Here's a rough chronology:
1) People in Boston threw tea into the harbor rather than pay a tax.
2) Their own government occupied Boston with the regular army and proposed to stay until the tea was paid for.
3) Citizens opposed their own army's attempts to disarm them outside of Boston.
4) Those same citizens conducted an armed raid against their own government's installation, Fort Ticonderoga, and transported the stolen cannon to Boston.
5) Waking to find their fleet at risk of destruction by means of those stolen cannon, the government agreed to evacuate the occupying army from Boston.
I am totally unconvinced that our Founders intended to require future generations to steal arms from the government, as our Founders had been forced to do, in order to oppose tyranny.
The Second Amendment was not designed merely to permit the people to oppose tyranny. It was meant to discourage even the slightest attempt to impose tyranny.
https://davekopel.org/2A/LawRev/american-revolution-against-british-gun-control.html
The above article is very interesting and discusses “The Powder Alarm” which happened September 1, 1774 in Charlestown. It was being held at a local militia powder house.
Exceprts:
Five days after the Powder Alarm, on September 6, the militia of the towns of Worcester County assembled on the Worcester Common. Backed by the formidable array, the Worcester Convention took over the reins of government, and ordered the resignations of all militia officers, who had received their commissions from the Royal Governor. The officers promptly resigned and then received new commissions from the Worcester Convention....

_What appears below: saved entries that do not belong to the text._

crystal, space group, case, method, remark, result
"amorphous SiYAlON (17.5 at.% Si, 14 at.% Y, 8.4 at.% Al, 43.3 at.% O and 16.8 at.% N)", -, -, ML-r2SCAN+rVV10, a learned potential made the glass, average cation coordination number 4.9
Zr9C, "R3m, rhombohedral", -, ML-r²SCAN, -, phonon band center 173 cm^-1
InGa4Sb5, "Imm2, orthorhombic", -, ML-r2SCAN+rVV10 shifted to the HSE06 gap, -, long-wavelength refractive-index anisotropy 0.013
trichromium silicide (110) grown on La4Ti3O12(0001), -, -, ML-r2SCAN+rVV10, -, interface dipole barrier 2.1 eV
PbV2O5(SeO3)2, "P-1, triclinic", -, ML-r2SCAN+rVV10, -, elastic tensor component C13 29 GPa
Hf2Ta2Ru, "I4/mmm, tetragonal", -, ML-r²SCAN, -, ratio of absorption cross-section to particle volume for a small sphere suspended in water at wavelengths of 400 to 700 nm 13 μm²/μm³
MnFe4Te8, "F-43m, cubic", -, ML-r²SCAN, "probably metallic, and in good metals electrons carry most of the heat", lower limit of lattice thermal conductivity 0.35 W m⁻¹ K⁻¹
KNa2PbF8, "P2/m, monoclinic", -, ML-r2SCAN shifted to the HSE06 gap, -, maximum theoretical PV efficiency for a 0.5-micrometer-thick absorber (direct absorption only) 0 %
YAuMnS3, "Pnma, orthorhombic", -, ML-r²SCAN, -, electron DOS mass m_de 2.0 m_0
LaPtCuGe2, "I-4m2, tetragonal", -, ML-r²SCAN, -, elastic tensor component C13 93 GPa
Zr3Mg2AgAu2Sr, "Amm2, orthorhombic", -, ML-r²SCAN, -, average sound velocity 2.3 km/s
Be2BiGaSe6, "Fm-3m, cubic", -, ML-r2SCAN+rVV10, -, mass density 5.6 g/cm^3
Ag6As3Se5, "R3c, rhombohedral", -, ML-r²SCAN, -, visible light transmittance of a 10 nm film 45 %
EuMg3As4Br4O8, "P21/m, monoclinic", -, ML-HSE, -, predicted minimum direct band gap 2.1 eV
TaSF3, "Cmcm, orthorhombic", -, ML-r2SCAN+rVV10, -, elastic tensor component C11 89 GPa
ZrNi2Cu, Pmmn, -, ML-r²SCAN, -, imaginary part of the interband dielectric function at 0.75 eV 36
TiWSe2S2, "P-6m2, hexagonal", -, ML-r2SCAN+U+rVV10 and HSE06, -, elastic tensor component C12 53 GPa
Sr2P7I, "P21/m, monoclinic", at 300 K, ML-r2SCAN+rVV10, -, lattice thermal conductivity including grain-boundary scattering (100 nm grains) 0.7 W m⁻¹ K⁻¹
Ca4SnSe4S, "C2/m, monoclinic", -, ML-r²SCAN, -, energy offset of the second conduction band from the first 0.5 eV
gallium phosphide (110) grown on zirconium germanate (112), -, -, ML-r2SCAN+rVV10, -, minimum distance across the interface d_min 1.9 Å
Ba2AsO3N, Cmcm, -, ML-r2SCAN shifted to the HSE06 gap, -, maximum theoretical PV efficiency for a 0.5-micrometer-thick absorber (direct absorption only) 0 %
Ca3Zn4Ga4, "Immm, orthorhombic", -, ML-r²SCAN, -, volume per atom 20 Å³/atom
Sb5AgGe, I4/mcm, -, ML-r²SCAN, -, lowest plasmon frequency 15 eV
BaLa2GeN4, Cmcm, -, ML-r2SCAN shifted to the HSE06 gap, -, maximum theoretical PV efficiency for a 0.5-micrometer-thick absorber (direct absorption only) 16 %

Formula & Space group & Theory & Remark & Result \\
\hline
La$_{18}$Ni$_{12}$O$_{41}$ & Cm & ML-r²SCAN & without LO-TO splitting & maximum zone-center phonon frequency (no LO-TO splitting) 646 cm^-1 \\
amorphous 52.1SiO$_{2}$-18.3Y$_{2}$O$_{3}$-29.6TiO$_{2}$ (mol%) & - & ML-r2SCAN with HSE06's shift & a learned potential made the glass; this method failed a lab check & predicted Tauc optical gap 4.52 eV \\
amorphous 45MgO-42SiO$_{2}$-13SrO (mol%) & - & ML-r²SCAN & a learned potential made the glass & per-atom formation energy -3.01 eV atom⁻¹ \\
BaAuGa2 & Cmcm & ML-r²SCAN & - & Drude plasma frequency 4.07 eV \\
Cd$_{0.3125}$Zn$_{0.6875}$Se/Zn$_{0.5625}$Mg$_{0.4375}$S$_{0.1875}$Se$_{0.8125}$, strained to Zn$_{0.75}$Cd$_{0.25}$Se (001) & - & ML-HSE06 with spin–orbit coupling & this method failed a lab check & valence band step from Zn$_{0.5625}$Mg$_{0.4375}$S$_{0.1875}$Se$_{0.8125}$ to Zn$_{0.6875}$Cd$_{0.3125}$Se 0.46 eV \\
amorphous 74.2SiO$_{2}$-18.9B$_{2}$O$_{3}$-6.9P$_{2}$O$_{5}$ (mol%) & - & ML-r2SCAN+rVV10 & a learned potential made the glass & energy of formation ΔE$_{f}$ -2.76 eV atom⁻¹ \\
a-ZrO$_{2}$/crystalline Al$_{3}$TcC$_{4}$ interface & - & ML-r²SCAN & a learned potential made the glass & unrelaxed W$_{sep}$ 2.97 J m⁻² \\
amorphous Zn45Y28Sb27 oxide & - & ML-r2SCAN+rVV10 & a learned potential made the glass & Young's modulus (Y) 101 GPa \\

Learned estimates of DFT results for materials that may not exist.

## P4/nmm ZrSiSe(001) on P42/mnm MgTa2O6(100)
ML-r2SCAN+rVV10 with HSE06 band edges results
remark: this method failed a lab check
n-type Schottky barrier height: 0.4 eV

A fitted model's guesses:

Formula & Space group & Theory & Result \\
\hline
cesium yttrium beryllium selenide (CsYBeSe$_{3}$) & #63 & ML-HSE06 & electronic contribution to the dielectric constant 4.70 \\
strontium copper zinc oxide (Sr$_{9}$Cu$_{2}$Zn$_{4}$O$_{14}$) & #12 & ML-HSE06, on the structure from r2SCAN & high-frequency dielectric constant (HSE06) 3.60 \\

Estimates, from a fitted model

# ML-estimated refractive index; ML-estimated volume per atom [Å³ per atom]
AgCdCl4Tl = 1.91 26.5
O5SiSn3 = 2.20 16.63
Ba3GdSBr7 = 1.90 32.9
Be2CO4 = 1.57 9.42
CaI3Rb = 1.82 42.6
CaO6TiW = 2.18 12.38
AgSn0.1C0.9SN = 2.07 19.16
Pb0.552Cd0.273Sr0.14Ba0.035F2 = 1.69 15.79
H12P2Sr3 = 2.01 12.76
CaH12O9S = 1.48 9.29
Ca3Cr2O12Sn3 = 1.99 12.03
Sr2.76Ca0.24ScRhO6 = 2.11 13.56
HKO4W = 1.68 14.90
K2SrCu3P3O12F = 1.68 13.04
AlK6Sb3 = 2.87 37.3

In South Carolina, patriots established a government, headed by the “General Committee.” The Committee described the British arms embargo as a plot to disarm the Americans in order to enslave them. Thus, the Committee recommended that “all persons” should “immediately” provide themselves with a large quantity of ammunition.
Without formal legal authorization, Americans began to form independent militia, outside the traditional chain of command of the royal governors. In Virginia, George Washington and George Mason organized the Fairfax Independent Militia Company. The Fairfax militiamen pledged that “we will, each of us, constantly keep by us” a firelock, six pounds of gunpowder, and twenty pounds of lead. Other independent militia embodied in Virginia along the same model. Independent militia also formed in Connecticut, Rhode Island, New Hampshire, Maryland, and South Carolina, choosing their own officers.